Exercise aim =>
Extract each line of the data below exactly as written.

Stored items:

----------

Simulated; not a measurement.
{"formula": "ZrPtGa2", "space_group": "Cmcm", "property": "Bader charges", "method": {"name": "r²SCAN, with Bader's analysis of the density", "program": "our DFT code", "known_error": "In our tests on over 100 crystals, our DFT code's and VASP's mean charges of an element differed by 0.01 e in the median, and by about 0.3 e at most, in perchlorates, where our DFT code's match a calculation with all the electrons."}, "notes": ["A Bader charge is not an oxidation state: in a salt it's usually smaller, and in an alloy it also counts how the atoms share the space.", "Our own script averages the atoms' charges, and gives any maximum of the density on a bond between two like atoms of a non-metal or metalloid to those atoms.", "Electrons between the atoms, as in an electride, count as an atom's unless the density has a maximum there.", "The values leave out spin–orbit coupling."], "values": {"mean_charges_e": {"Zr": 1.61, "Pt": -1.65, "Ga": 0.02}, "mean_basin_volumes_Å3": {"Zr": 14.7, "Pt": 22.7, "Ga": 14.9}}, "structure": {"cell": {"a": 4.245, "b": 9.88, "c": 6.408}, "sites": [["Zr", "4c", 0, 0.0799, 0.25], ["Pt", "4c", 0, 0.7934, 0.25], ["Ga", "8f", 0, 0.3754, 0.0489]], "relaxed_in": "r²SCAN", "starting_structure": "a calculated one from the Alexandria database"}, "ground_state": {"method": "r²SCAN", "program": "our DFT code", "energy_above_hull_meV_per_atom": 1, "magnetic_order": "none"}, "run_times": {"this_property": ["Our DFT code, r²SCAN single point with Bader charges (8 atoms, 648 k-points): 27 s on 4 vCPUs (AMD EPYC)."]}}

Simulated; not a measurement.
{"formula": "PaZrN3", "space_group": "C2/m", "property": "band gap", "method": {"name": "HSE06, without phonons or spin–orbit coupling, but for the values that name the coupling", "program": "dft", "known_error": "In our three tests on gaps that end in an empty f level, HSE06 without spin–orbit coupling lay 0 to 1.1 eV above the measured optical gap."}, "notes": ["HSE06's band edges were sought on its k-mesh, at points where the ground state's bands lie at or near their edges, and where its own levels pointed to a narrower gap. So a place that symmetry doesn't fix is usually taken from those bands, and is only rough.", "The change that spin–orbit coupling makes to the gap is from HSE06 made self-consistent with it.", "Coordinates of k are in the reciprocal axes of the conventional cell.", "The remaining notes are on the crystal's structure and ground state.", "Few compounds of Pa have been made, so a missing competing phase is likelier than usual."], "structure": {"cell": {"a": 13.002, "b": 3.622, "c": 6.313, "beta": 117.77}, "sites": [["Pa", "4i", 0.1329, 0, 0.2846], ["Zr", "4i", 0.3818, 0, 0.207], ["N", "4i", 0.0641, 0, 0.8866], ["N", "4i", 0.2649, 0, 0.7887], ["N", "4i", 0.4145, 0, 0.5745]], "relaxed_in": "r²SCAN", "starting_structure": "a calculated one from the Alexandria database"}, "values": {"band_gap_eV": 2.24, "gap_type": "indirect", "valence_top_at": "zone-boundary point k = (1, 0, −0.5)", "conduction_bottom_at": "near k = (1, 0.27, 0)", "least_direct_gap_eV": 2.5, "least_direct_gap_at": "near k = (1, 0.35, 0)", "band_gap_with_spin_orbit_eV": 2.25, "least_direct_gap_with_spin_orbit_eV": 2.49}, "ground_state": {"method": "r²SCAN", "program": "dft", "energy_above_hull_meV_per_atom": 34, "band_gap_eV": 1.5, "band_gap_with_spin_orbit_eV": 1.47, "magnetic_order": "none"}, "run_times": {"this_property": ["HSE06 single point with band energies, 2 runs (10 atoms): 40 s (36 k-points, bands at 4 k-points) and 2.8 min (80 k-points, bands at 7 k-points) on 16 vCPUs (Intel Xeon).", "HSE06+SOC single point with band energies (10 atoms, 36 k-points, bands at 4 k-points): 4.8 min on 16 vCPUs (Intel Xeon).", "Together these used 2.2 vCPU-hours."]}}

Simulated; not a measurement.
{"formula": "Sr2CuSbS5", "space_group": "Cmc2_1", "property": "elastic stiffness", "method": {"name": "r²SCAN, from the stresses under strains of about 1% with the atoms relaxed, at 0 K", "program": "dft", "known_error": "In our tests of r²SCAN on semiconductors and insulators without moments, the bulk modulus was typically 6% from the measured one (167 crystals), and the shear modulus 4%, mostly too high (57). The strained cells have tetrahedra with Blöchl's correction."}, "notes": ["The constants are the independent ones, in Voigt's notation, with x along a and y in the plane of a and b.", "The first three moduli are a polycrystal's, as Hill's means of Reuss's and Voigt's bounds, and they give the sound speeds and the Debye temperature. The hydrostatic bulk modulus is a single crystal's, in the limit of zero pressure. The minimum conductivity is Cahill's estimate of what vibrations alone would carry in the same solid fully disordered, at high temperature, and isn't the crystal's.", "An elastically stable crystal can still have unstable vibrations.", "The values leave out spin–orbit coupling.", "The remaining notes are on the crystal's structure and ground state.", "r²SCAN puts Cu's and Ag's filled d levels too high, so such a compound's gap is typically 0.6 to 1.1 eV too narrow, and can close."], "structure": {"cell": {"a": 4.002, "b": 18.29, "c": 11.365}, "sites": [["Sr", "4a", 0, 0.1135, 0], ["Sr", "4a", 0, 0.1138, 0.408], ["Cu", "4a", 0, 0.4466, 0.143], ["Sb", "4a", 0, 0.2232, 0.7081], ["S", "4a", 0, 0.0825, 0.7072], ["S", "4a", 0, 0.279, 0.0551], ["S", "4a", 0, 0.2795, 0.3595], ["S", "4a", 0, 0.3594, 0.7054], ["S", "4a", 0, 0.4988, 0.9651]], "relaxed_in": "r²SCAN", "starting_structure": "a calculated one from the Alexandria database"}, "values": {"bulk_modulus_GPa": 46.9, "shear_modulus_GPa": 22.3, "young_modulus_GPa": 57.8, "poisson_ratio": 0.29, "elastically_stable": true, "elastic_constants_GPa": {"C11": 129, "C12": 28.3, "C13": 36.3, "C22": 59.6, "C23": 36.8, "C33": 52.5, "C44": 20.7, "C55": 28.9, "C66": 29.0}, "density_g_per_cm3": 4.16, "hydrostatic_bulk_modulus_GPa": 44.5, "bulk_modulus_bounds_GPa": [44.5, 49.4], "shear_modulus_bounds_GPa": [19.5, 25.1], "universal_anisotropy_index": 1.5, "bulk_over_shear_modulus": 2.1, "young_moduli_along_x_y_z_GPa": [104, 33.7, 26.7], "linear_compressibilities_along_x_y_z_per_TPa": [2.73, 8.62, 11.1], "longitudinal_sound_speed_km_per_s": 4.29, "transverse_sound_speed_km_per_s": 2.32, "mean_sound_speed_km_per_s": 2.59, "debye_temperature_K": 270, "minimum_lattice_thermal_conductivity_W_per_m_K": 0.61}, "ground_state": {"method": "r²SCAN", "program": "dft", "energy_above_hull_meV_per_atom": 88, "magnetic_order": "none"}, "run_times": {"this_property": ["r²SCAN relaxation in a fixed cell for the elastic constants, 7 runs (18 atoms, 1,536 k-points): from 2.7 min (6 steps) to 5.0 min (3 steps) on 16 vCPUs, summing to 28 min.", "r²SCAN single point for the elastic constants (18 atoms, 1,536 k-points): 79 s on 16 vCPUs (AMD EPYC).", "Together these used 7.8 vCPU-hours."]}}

----------

Solution for this exercise =>
Simulated; not a measurement.
{"formula": "ZrPtGa2", "space_group": "Cmcm", "property": "Bader charges", "method": {"name": "r²SCAN, with Bader's analysis of the density", "program": "our DFT code", "known_error": "In our tests on over 100 crystals, our DFT code's and VASP's mean charges of an element differed by 0.01 e in the median, and by about 0.3 e at most, in perchlorates, where our DFT code's match a calculation with all the electrons."}, "notes": ["A Bader charge is not an oxidation state: in a salt it's usually smaller, and in an alloy it also counts how the atoms share the space.", "Our own script averages the atoms' charges, and gives any maximum of the density on a bond between two like atoms of a non-metal or metalloid to those atoms.", "Electrons between the atoms, as in an electride, count as an atom's unless the density has a maximum there.", "The values leave out spin–orbit coupling."], "values": {"mean_charges_e": {"Zr": 1.61, "Pt": -1.65, "Ga": 0.02}, "mean_basin_volumes_Å3": {"Zr": 14.7, "Pt": 22.7, "Ga": 14.9}}, "structure": {"cell": {"a": 4.245, "b": 9.88, "c": 6.408}, "sites": [["Zr", "4c", 0, 0.0799, 0.25], ["Pt", "4c", 0, 0.7934, 0.25], ["Ga", "8f", 0, 0.3754, 0.0489]], "relaxed_in": "r²SCAN", "starting_structure": "a calculated one from the Alexandria database"}, "ground_state": {"method": "r²SCAN", "program": "our DFT code", "energy_above_hull_meV_per_atom": 1, "magnetic_order": "none"}, "run_times": {"this_property": ["Our DFT code, r²SCAN single point with Bader charges (8 atoms, 648 k-points): 27 s on 4 vCPUs (AMD EPYC)."]}}

Simulated; not a measurement.
{"formula": "PaZrN3", "space_group": "C2/m", "property": "band gap", "method": {"name": "HSE06, without phonons or spin–orbit coupling, but for the values that name the coupling", "program": "dft", "known_error": "In our three tests on gaps that end in an empty f level, HSE06 without spin–orbit coupling lay 0 to 1.1 eV above the measured optical gap."}, "notes": ["HSE06's band edges were sought on its k-mesh, at points where the ground state's bands lie at or near their edges, and where its own levels pointed to a narrower gap. So a place that symmetry doesn't fix is usually taken from those bands, and is only rough.", "The change that spin–orbit coupling makes to the gap is from HSE06 made self-consistent with it.", "Coordinates of k are in the reciprocal axes of the conventional cell.", "The remaining notes are on the crystal's structure and ground state.", "Few compounds of Pa have been made, so a missing competing phase is likelier than usual."], "structure": {"cell": {"a": 13.002, "b": 3.622, "c": 6.313, "beta": 117.77}, "sites": [["Pa", "4i", 0.1329, 0, 0.2846], ["Zr", "4i", 0.3818, 0, 0.207], ["N", "4i", 0.0641, 0, 0.8866], ["N", "4i", 0.2649, 0, 0.7887], ["N", "4i", 0.4145, 0, 0.5745]], "relaxed_in": "r²SCAN", "starting_structure": "a calculated one from the Alexandria database"}, "values": {"band_gap_eV": 2.24, "gap_type": "indirect", "valence_top_at": "zone-boundary point k = (1, 0, −0.5)", "conduction_bottom_at": "near k = (1, 0.27, 0)", "least_direct_gap_eV": 2.5, "least_direct_gap_at": "near k = (1, 0.35, 0)", "band_gap_with_spin_orbit_eV": 2.25, "least_direct_gap_with_spin_orbit_eV": 2.49}, "ground_state": {"method": "r²SCAN", "program": "dft", "energy_above_hull_meV_per_atom": 34, "band_gap_eV": 1.5, "band_gap_with_spin_orbit_eV": 1.47, "magnetic_order": "none"}, "run_times": {"this_property": ["HSE06 single point with band energies, 2 runs (10 atoms): 40 s (36 k-points, bands at 4 k-points) and 2.8 min (80 k-points, bands at 7 k-points) on 16 vCPUs (Intel Xeon).", "HSE06+SOC single point with band energies (10 atoms, 36 k-points, bands at 4 k-points): 4.8 min on 16 vCPUs (Intel Xeon).", "Together these used 2.2 vCPU-hours."]}}

Simulated; not a measurement.
{"formula": "Sr2CuSbS5", "space_group": "Cmc2_1", "property": "elastic stiffness", "method": {"name": "r²SCAN, from the stresses under strains of about 1% with the atoms relaxed, at 0 K", "program": "dft", "known_error": "In our tests of r²SCAN on semiconductors and insulators without moments, the bulk modulus was typically 6% from the measured one (167 crystals), and the shear modulus 4%, mostly too high (57). The strained cells have tetrahedra with Blöchl's correction."}, "notes": ["The constants are the independent ones, in Voigt's notation, with x along a and y in the plane of a and b.", "The first three moduli are a polycrystal's, as Hill's means of Reuss's and Voigt's bounds, and they give the sound speeds and the Debye temperature. The hydrostatic bulk modulus is a single crystal's, in the limit of zero pressure. The minimum conductivity is Cahill's estimate of what vibrations alone would carry in the same solid fully disordered, at high temperature, and isn't the crystal's.", "An elastically stable crystal can still have unstable vibrations.", "The values leave out spin–orbit coupling.", "The remaining notes are on the crystal's structure and ground state.", "r²SCAN puts Cu's and Ag's filled d levels too high, so such a compound's gap is typically 0.6 to 1.1 eV too narrow, and can close."], "structure": {"cell": {"a": 4.002, "b": 18.29, "c": 11.365}, "sites": [["Sr", "4a", 0, 0.1135, 0], ["Sr", "4a", 0, 0.1138, 0.408], ["Cu", "4a", 0, 0.4466, 0.143], ["Sb", "4a", 0, 0.2232, 0.7081], ["S", "4a", 0, 0.0825, 0.7072], ["S", "4a", 0, 0.279, 0.0551], ["S", "4a", 0, 0.2795, 0.3595], ["S", "4a", 0, 0.3594, 0.7054], ["S", "4a", 0, 0.4988, 0.9651]], "relaxed_in": "r²SCAN", "starting_structure": "a calculated one from the Alexandria database"}, "values": {"bulk_modulus_GPa": 46.9, "shear_modulus_GPa": 22.3, "young_modulus_GPa": 57.8, "poisson_ratio": 0.29, "elastically_stable": true, "elastic_constants_GPa": {"C11": 129, "C12": 28.3, "C13": 36.3, "C22": 59.6, "C23": 36.8, "C33": 52.5, "C44": 20.7, "C55": 28.9, "C66": 29.0}, "density_g_per_cm3": 4.16, "hydrostatic_bulk_modulus_GPa": 44.5, "bulk_modulus_bounds_GPa": [44.5, 49.4], "shear_modulus_bounds_GPa": [19.5, 25.1], "universal_anisotropy_index": 1.5, "bulk_over_shear_modulus": 2.1, "young_moduli_along_x_y_z_GPa": [104, 33.7, 26.7], "linear_compressibilities_along_x_y_z_per_TPa": [2.73, 8.62, 11.1], "longitudinal_sound_speed_km_per_s": 4.29, "transverse_sound_speed_km_per_s": 2.32, "mean_sound_speed_km_per_s": 2.59, "debye_temperature_K": 270, "minimum_lattice_thermal_conductivity_W_per_m_K": 0.61}, "ground_state": {"method": "r²SCAN", "program": "dft", "energy_above_hull_meV_per_atom": 88, "magnetic_order": "none"}, "run_times": {"this_property": ["r²SCAN relaxation in a fixed cell for the elastic constants, 7 runs (18 atoms, 1,536 k-points): from 2.7 min (6 steps) to 5.0 min (3 steps) on 16 vCPUs, summing to 28 min.", "r²SCAN single point for the elastic constants (18 atoms, 1,536 k-points): 79 s on 16 vCPUs (AMD EPYC).", "Together these used 7.8 vCPU-hours."]}}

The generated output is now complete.